If your code assumes 2D and receives 1D, you get an index error. If your code assumes 1D and receives 2D, you iterate over inner lists as if they were values. The fix is a normalization wrapper that coerces any cell range output to a consistent 2D structure before processing:

def normalize_xlwings_output(raw) -> list[list]:
    if not isinstance(raw, (list, tuple)):
        return [[raw]]
    if raw and not isinstance(raw[0], (list, tuple)):
        return [[v] for v in raw]
    return [list(row) for row in raw]

One function call at the ingestion boundary eliminates an entire class of runtime errors.

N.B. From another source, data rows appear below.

| formula | space group | case | theory | remark | result |
|---|---|---|---|---|---|
| a-InGaZnO (In:Ga:Zn = 5:1:3) | - | O atom (bonded to 1 In, 1 Ga and 2 Zn; 2.81 Å from the defect) at an O vacancy holding one H (charge -1; as H on metal; the missing O was bonded to 2 In, 1 Ga and 1 Zn; nearest metals In at 1.8 Å, In at 1.9 Å, In at 2.7 Å, In at 3.3 Å and Ga at 3.6 Å) | r²SCAN | such values missed their lab check; a learned potential made the glass; it may ionize in a larger cell; metals trap two of the electrons, and in HSE06 such forms are almost never as stable as charge +1; the sign means little, as η is near 1 | quadrupole coupling C_Q of ¹⁷O -2.24 MHz; field-gradient asymmetry η 0.96 |
| Pt | Fm-3m | Al on Pt's site at the top of the slip by 1/6[11-2] on (111) | RPBE on r²SCAN geometries | not checked against measurements | segregation energy (on the site nearest the fault plane, negative if bound) 0.018 eV; segregation energy (on the lowest site near the fault, negative if bound) -0.035 eV |
| single Cu atom on free-standing monolayer 1H-MoS2 with one S of the top layer substituted by O | - | at its adsorption site for approach from above | r²SCAN+rVV10 | - | Bader charge of Cu 0.53 e; Hirshfeld moment of Cu 0.26 μB; net spin moment 1 μB; shortest Cu-O distance 2.06 Å; shortest Cu-S distance 2.25 Å; shortest Cu-Mo distance 2.69 Å |
| bare a-InGaZnO4 surface | - | N atom (bonded to 2 C and Zr, and to Zn of the surface) of intact adsorbed Zr(NMe2)4, areal coverage of 0.86 per square nanometer | HSE06 ΔSCF on r²SCAN+rVV10 geometries | not checked against measurements; one small patch, and a learned potential made the glass; partly dissociated, with a bond stretched by over 18% | core-level N 1s binding-energy shift (relative to N bonded to 2 C and Zr in gaseous Zr(NMe2)4) 1.58 eV |
| α-quartz O2Si | - | Os(Si) center, spin magnetic moments of 2 and 3 μB in charge states 0 and -1, respectively, metastable in charge state 0 | HSE | a lower electronic state was found; the carrier changes its orbital on the way; such barriers missed their lab check, and real ones can be far lower | classical capture barrier from the configuration-coordinate curves (electron capture at charge 0) 0.67 eV; Marcus capture barrier (electron capture at charge 0) 0.59 eV; Marcus capture barrier (hole capture at charge -1) 1.82 eV |
| gas-phase reaction Mo(NMe2)4 + NH3 → Mo(NH2)(NMe2)3 + HNMe2 | - | - | ωB97M(2)//PBE0-D3(BJ) | not checked against measurements; the barrier from the reactants' complex may be much higher | activation enthalpy at 298 K (one step, from separated reactants) 47.8 kJ/mol |
| amorphous Al2O3 film surface with an areal OH density of 7.2/nm² | - | Mo(CO)6 adsorbed on a full inhibitor layer of benzotriazole (bound by benzotriazole + OH* → C6H4N3* + H2O; 3.6 per nm²), less one molecule per cell,, A = 1.11 nm² per cell | r²SCAN+rVV10 | one patch of a glass that a learned potential made; the slab has a lower form | shortest distance from the molecule's C to the surface's H 2.52 Å; height of the precursor's Mo above the undisturbed layer's top heavy atom 0.0 Å; net Bader charge of the adsorbed molecule -0.05 e |
| pristine TiN(100) | - | reaction Mo(NMe2)4 → C8H23MoN4* + H* (by C-H scission, on the surface's metal atoms; Mo(NMe2)4 = tetrakis(dimethylamido)molybdenum) at a full inhibitor layer of aniline (bound by aniline → C6H6N* + ½ H2; 4.5 per nm²), less one molecule per cell,, surface cell area 1.78 nm², p = 10 Pa | transition-state theory on optB88-vdW//r²SCAN+rVV10 | not checked against measurements; assumes that the H is carried off; from a constrained structure, not a true saddle; other bonds change too; with estimated vibrations | log10 of the net rate per site in s⁻¹, ignoring competing reactions (150 °C) -15.7; log10 of the net rate per site in s⁻¹, ignoring competing reactions (250 °C) -14.0; log10 of the net rate per site in s⁻¹, ignoring competing reactions (350 °C) -12.8 |
| an O vacancy holding one H in amorphous In-Ga-Zn oxide (In:Ga:Zn = 4:2:3) | - | Fermi level at the conduction band minimum, against ½O2 and ½H2 | DD-PBE0 | a learned potential made the glass; not checked against measurements | standard deviation over sites of the formation energy (charge +1) 0.30 eV |
| polar orthorhombic (Pca21) HfO2 with Sr on 6.25% of the cation sites and compensating vacancies on 3.12% of the O sites | - | stress-free, one quasi-random Hf30Sr2O62 cell | GGA-PBEsol | not checked against measurements | lattice constant a 5.254 Å; lattice constant b 5.023 Å; lattice constant c 5.093 Å |
| D022 Pd3Ta | I4/mmm, no. 139 | - | r²SCAN | not checked against measurements | ballistic conductance per area (across the (001) plane) 0.449 ×10¹⁵ S/m²; ballistic conductance per area (across the (100) plane) 0.504 ×10¹⁵ S/m²; ballistic conductance per area (across the (110) plane) 0.545 ×10¹⁵ S/m²; ballistic conductance per area (across the (101) plane) 0.491 ×10¹⁵ S/m²; ballistic conductance per area (across the (111) plane) 0.533 ×10¹⁵ S/m²; ballistic conductance per area (mean over all planes) 0.501 ×10¹⁵ S/m² |
| neutral Kr atom interacting with a neutral Sb atom in vacuum | - | lowest-energy electronic solution found, classical scattering integral over the repulsive part of the pair potential, energy as E_CM | scalar-relativistic r²SCAN | not checked against measurements | momentum-transfer cross section (at 100 eV) 5.37 Å²; momentum-transfer cross section (at 300 eV) 3.28 Å²; momentum-transfer cross section (at 1000 eV) 1.81 Å²; momentum-transfer cross section (at 3000 eV) 0.943 Å² |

xlwings array dimensionality: scalar, 1D, and 2D output cases normalized to 2D

Step 4: Component Deduplication

Customer BOMs frequently contain duplicates — the same reference designator listed twice, or the same part number across multiple line items that should be consolidated. The final ingestion step runs a deduplication pass that:

Groups rows by reference designator
For groups with conflicting part numbers, flags the conflict for human review
For groups with matching part numbers, merges the quantities
Assigns a unique internal BOM line ID to each resolved entry

The deduplication pass produces a clean, unique-keyed dataset ready for the normalization pipeline described in the previous post. The two pipelines are intentionally separate — ingestion handles structure, normalization handles content.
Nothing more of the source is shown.